**Problem details**
Print every line of the listing below, starting with the line that holds "AgIrF5; C2/c; r²SCAN; C46 1.8 GPa" and going on through the line that holds "0.683 states/eV per atom & - \\", both included, and print nothing else.

(Supplied records Opens)

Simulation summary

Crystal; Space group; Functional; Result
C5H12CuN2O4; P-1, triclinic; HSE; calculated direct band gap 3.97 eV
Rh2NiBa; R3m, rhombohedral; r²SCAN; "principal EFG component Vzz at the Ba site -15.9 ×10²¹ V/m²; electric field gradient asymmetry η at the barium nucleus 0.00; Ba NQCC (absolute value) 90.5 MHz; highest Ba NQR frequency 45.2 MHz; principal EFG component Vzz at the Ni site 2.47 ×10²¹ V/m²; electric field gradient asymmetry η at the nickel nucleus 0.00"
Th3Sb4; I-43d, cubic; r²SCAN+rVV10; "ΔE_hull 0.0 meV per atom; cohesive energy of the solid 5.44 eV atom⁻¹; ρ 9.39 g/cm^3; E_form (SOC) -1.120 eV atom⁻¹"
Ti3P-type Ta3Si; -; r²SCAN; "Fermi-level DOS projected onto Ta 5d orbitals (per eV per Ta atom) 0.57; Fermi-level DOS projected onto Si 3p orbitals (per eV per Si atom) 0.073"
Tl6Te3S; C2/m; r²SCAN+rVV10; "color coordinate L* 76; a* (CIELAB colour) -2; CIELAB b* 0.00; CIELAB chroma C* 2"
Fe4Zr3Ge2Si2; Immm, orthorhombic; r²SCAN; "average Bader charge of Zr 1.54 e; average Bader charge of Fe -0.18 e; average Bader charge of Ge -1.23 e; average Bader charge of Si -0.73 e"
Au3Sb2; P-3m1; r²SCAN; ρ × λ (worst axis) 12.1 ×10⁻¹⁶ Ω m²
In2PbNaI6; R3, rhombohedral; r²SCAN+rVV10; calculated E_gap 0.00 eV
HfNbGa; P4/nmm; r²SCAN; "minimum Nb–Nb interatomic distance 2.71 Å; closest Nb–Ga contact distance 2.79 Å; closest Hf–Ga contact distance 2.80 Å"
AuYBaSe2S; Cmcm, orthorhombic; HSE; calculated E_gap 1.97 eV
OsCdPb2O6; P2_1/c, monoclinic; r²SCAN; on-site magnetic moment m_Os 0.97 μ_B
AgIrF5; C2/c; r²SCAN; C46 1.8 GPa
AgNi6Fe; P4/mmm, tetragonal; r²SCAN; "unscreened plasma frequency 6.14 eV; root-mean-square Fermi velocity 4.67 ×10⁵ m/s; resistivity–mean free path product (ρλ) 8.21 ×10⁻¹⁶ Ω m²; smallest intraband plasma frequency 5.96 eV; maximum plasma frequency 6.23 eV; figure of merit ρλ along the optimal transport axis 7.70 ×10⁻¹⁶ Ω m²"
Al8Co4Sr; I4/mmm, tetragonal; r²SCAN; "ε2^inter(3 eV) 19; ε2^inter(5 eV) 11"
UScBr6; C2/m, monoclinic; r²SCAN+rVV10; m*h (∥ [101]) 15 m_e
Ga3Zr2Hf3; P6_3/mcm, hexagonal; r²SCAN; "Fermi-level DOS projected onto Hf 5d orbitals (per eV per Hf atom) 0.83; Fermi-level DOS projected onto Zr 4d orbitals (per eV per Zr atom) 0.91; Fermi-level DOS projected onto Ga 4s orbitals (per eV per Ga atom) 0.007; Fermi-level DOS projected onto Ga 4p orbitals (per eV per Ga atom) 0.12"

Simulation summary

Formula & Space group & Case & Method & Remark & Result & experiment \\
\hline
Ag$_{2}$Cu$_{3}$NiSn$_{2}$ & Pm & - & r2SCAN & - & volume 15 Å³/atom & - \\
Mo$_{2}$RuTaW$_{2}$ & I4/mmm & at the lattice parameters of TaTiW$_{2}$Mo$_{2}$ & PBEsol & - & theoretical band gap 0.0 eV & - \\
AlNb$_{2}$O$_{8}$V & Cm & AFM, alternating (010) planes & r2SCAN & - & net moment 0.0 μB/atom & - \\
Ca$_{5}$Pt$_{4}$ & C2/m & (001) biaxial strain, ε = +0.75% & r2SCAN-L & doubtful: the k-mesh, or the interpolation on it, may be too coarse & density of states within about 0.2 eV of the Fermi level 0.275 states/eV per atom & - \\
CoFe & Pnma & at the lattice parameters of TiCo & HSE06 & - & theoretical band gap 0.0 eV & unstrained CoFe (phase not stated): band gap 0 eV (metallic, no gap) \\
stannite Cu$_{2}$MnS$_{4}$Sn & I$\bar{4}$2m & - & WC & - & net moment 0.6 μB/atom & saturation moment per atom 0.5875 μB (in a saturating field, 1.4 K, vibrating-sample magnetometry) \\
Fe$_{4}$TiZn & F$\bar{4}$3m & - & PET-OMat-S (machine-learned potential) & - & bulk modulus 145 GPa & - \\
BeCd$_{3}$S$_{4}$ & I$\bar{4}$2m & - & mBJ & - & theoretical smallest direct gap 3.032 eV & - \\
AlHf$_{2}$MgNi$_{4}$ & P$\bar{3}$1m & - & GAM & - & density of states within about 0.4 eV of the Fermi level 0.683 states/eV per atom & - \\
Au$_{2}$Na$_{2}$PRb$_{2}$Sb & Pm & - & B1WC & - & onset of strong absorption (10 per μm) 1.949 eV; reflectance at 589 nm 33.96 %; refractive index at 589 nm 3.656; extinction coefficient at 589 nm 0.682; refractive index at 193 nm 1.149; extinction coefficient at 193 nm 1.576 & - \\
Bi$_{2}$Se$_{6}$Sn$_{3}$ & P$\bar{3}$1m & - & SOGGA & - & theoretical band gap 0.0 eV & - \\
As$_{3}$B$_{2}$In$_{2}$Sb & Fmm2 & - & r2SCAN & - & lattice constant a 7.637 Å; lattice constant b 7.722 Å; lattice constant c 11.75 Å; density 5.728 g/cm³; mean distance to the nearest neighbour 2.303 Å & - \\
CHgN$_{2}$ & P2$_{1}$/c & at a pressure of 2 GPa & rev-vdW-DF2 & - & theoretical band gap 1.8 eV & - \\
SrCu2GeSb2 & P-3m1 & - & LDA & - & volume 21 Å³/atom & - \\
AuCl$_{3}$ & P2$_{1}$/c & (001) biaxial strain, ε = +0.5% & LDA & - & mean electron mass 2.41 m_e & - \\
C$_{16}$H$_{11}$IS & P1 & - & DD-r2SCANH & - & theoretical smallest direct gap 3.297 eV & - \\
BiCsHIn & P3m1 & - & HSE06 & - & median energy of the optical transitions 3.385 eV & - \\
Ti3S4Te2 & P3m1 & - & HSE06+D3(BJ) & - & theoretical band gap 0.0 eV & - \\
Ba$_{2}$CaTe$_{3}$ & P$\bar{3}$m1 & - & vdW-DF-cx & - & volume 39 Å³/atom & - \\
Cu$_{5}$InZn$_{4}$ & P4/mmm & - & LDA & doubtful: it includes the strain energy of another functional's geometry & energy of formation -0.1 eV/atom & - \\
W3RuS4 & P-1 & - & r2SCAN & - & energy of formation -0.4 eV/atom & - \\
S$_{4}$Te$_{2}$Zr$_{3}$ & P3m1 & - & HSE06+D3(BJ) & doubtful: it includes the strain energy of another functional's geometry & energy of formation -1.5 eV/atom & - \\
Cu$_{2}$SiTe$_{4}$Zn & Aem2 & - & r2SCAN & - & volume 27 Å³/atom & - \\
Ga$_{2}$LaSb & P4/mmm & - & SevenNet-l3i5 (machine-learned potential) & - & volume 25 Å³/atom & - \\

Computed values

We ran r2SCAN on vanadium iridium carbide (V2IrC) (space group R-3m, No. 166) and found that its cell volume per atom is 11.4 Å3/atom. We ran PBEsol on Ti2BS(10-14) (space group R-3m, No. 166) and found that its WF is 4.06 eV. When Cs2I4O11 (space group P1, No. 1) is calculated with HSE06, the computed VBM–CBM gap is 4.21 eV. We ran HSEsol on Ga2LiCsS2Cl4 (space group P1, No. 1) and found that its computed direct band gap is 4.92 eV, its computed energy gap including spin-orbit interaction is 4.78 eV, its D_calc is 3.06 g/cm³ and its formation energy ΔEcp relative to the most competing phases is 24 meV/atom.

(Supplied records Closes)

**Solution below**
AgIrF5; C2/c; r²SCAN; C46 1.8 GPa
AgNi6Fe; P4/mmm, tetragonal; r²SCAN; "unscreened plasma frequency 6.14 eV; root-mean-square Fermi velocity 4.67 ×10⁵ m/s; resistivity–mean free path product (ρλ) 8.21 ×10⁻¹⁶ Ω m²; smallest intraband plasma frequency 5.96 eV; maximum plasma frequency 6.23 eV; figure of merit ρλ along the optimal transport axis 7.70 ×10⁻¹⁶ Ω m²"
Al8Co4Sr; I4/mmm, tetragonal; r²SCAN; "ε2^inter(3 eV) 19; ε2^inter(5 eV) 11"
UScBr6; C2/m, monoclinic; r²SCAN+rVV10; m*h (∥ [101]) 15 m_e
Ga3Zr2Hf3; P6_3/mcm, hexagonal; r²SCAN; "Fermi-level DOS projected onto Hf 5d orbitals (per eV per Hf atom) 0.83; Fermi-level DOS projected onto Zr 4d orbitals (per eV per Zr atom) 0.91; Fermi-level DOS projected onto Ga 4s orbitals (per eV per Ga atom) 0.007; Fermi-level DOS projected onto Ga 4p orbitals (per eV per Ga atom) 0.12"

Simulation summary

Formula & Space group & Case & Method & Remark & Result & experiment \\
\hline
Ag$_{2}$Cu$_{3}$NiSn$_{2}$ & Pm & - & r2SCAN & - & volume 15 Å³/atom & - \\
Mo$_{2}$RuTaW$_{2}$ & I4/mmm & at the lattice parameters of TaTiW$_{2}$Mo$_{2}$ & PBEsol & - & theoretical band gap 0.0 eV & - \\
AlNb$_{2}$O$_{8}$V & Cm & AFM, alternating (010) planes & r2SCAN & - & net moment 0.0 μB/atom & - \\
Ca$_{5}$Pt$_{4}$ & C2/m & (001) biaxial strain, ε = +0.75% & r2SCAN-L & doubtful: the k-mesh, or the interpolation on it, may be too coarse & density of states within about 0.2 eV of the Fermi level 0.275 states/eV per atom & - \\
CoFe & Pnma & at the lattice parameters of TiCo & HSE06 & - & theoretical band gap 0.0 eV & unstrained CoFe (phase not stated): band gap 0 eV (metallic, no gap) \\
stannite Cu$_{2}$MnS$_{4}$Sn & I$\bar{4}$2m & - & WC & - & net moment 0.6 μB/atom & saturation moment per atom 0.5875 μB (in a saturating field, 1.4 K, vibrating-sample magnetometry) \\
Fe$_{4}$TiZn & F$\bar{4}$3m & - & PET-OMat-S (machine-learned potential) & - & bulk modulus 145 GPa & - \\
BeCd$_{3}$S$_{4}$ & I$\bar{4}$2m & - & mBJ & - & theoretical smallest direct gap 3.032 eV & - \\
AlHf$_{2}$MgNi$_{4}$ & P$\bar{3}$1m & - & GAM & - & density of states within about 0.4 eV of the Fermi level 0.683 states/eV per atom & - \\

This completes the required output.